> [Your objective]
All of the data is to be restated word for word.

> [Given material]
++++++
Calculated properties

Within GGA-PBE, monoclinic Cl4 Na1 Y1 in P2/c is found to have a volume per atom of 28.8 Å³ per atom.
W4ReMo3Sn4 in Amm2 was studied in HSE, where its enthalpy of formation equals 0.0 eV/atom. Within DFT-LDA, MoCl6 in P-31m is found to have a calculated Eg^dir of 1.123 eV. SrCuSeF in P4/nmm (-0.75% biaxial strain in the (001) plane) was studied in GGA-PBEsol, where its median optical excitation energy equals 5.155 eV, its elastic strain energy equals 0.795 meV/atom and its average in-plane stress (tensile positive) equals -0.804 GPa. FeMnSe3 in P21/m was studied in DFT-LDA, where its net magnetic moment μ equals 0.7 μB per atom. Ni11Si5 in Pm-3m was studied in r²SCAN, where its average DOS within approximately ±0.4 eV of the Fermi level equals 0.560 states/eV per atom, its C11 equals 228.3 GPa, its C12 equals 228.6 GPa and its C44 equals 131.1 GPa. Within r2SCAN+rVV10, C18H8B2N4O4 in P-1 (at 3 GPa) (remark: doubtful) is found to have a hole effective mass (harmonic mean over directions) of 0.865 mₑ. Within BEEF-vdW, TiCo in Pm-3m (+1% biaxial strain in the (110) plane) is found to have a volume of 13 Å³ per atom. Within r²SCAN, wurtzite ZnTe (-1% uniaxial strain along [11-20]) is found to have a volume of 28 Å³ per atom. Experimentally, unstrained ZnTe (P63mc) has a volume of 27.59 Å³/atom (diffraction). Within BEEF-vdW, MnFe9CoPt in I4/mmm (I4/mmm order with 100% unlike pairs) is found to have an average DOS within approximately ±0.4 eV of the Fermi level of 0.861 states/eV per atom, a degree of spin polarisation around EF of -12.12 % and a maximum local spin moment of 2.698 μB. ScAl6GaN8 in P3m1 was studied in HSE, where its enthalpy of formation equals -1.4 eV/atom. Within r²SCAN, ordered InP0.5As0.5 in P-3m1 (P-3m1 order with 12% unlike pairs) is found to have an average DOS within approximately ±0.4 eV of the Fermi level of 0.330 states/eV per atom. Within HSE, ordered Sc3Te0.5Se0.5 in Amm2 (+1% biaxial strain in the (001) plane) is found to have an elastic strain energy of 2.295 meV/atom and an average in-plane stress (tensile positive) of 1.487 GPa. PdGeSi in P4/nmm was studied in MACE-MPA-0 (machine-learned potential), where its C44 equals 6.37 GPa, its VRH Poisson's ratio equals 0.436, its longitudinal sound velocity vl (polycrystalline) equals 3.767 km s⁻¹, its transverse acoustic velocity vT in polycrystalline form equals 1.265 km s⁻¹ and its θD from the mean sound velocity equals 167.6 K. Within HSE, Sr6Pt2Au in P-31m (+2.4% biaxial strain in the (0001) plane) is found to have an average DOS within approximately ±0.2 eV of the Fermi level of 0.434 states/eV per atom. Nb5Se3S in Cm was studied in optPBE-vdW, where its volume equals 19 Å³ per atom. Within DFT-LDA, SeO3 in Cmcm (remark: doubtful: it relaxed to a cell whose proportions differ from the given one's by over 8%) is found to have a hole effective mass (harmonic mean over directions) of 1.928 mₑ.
++++++
> [Solution to this exercise]
Calculated properties

Within GGA-PBE, monoclinic Cl4 Na1 Y1 in P2/c is found to have a volume per atom of 28.8 Å³ per atom.
W4ReMo3Sn4 in Amm2 was studied in HSE, where its enthalpy of formation equals 0.0 eV/atom. Within DFT-LDA, MoCl6 in P-31m is found to have a calculated Eg^dir of 1.123 eV. SrCuSeF in P4/nmm (-0.75% biaxial strain in the (001) plane) was studied in GGA-PBEsol, where its median optical excitation energy equals 5.155 eV, its elastic strain energy equals 0.795 meV/atom and its average in-plane stress (tensile positive) equals -0.804 GPa. FeMnSe3 in P21/m was studied in DFT-LDA, where its net magnetic moment μ equals 0.7 μB per atom. Ni11Si5 in Pm-3m was studied in r²SCAN, where its average DOS within approximately ±0.4 eV of the Fermi level equals 0.560 states/eV per atom, its C11 equals 228.3 GPa, its C12 equals 228.6 GPa and its C44 equals 131.1 GPa. Within r2SCAN+rVV10, C18H8B2N4O4 in P-1 (at 3 GPa) (remark: doubtful) is found to have a hole effective mass (harmonic mean over directions) of 0.865 mₑ. Within BEEF-vdW, TiCo in Pm-3m (+1% biaxial strain in the (110) plane) is found to have a volume of 13 Å³ per atom. Within r²SCAN, wurtzite ZnTe (-1% uniaxial strain along [11-20]) is found to have a volume of 28 Å³ per atom. Experimentally, unstrained ZnTe (P63mc) has a volume of 27.59 Å³/atom (diffraction). Within BEEF-vdW, MnFe9CoPt in I4/mmm (I4/mmm order with 100% unlike pairs) is found to have an average DOS within approximately ±0.4 eV of the Fermi level of 0.861 states/eV per atom, a degree of spin polarisation around EF of -12.12 % and a maximum local spin moment of 2.698 μB. ScAl6GaN8 in P3m1 was studied in HSE, where its enthalpy of formation equals -1.4 eV/atom. Within r²SCAN, ordered InP0.5As0.5 in P-3m1 (P-3m1 order with 12% unlike pairs) is found to have an average DOS within approximately ±0.4 eV of the Fermi level of 0.330 states/eV per atom. Within HSE, ordered Sc3Te0.5Se0.5 in Amm2 (+1% biaxial strain in the (001) plane) is found to have an elastic strain energy of 2.295 meV/atom and an average in-plane stress (tensile positive) of 1.487 GPa. PdGeSi in P4/nmm was studied in MACE-MPA-0 (machine-learned potential), where its C44 equals 6.37 GPa, its VRH Poisson's ratio equals 0.436, its longitudinal sound velocity vl (polycrystalline) equals 3.767 km s⁻¹, its transverse acoustic velocity vT in polycrystalline form equals 1.265 km s⁻¹ and its θD from the mean sound velocity equals 167.6 K. Within HSE, Sr6Pt2Au in P-31m (+2.4% biaxial strain in the (0001) plane) is found to have an average DOS within approximately ±0.2 eV of the Fermi level of 0.434 states/eV per atom. Nb5Se3S in Cm was studied in optPBE-vdW, where its volume equals 19 Å³ per atom. Within DFT-LDA, SeO3 in Cmcm (remark: doubtful: it relaxed to a cell whose proportions differ from the given one's by over 8%) is found to have a hole effective mass (harmonic mean over directions) of 1.928 mₑ.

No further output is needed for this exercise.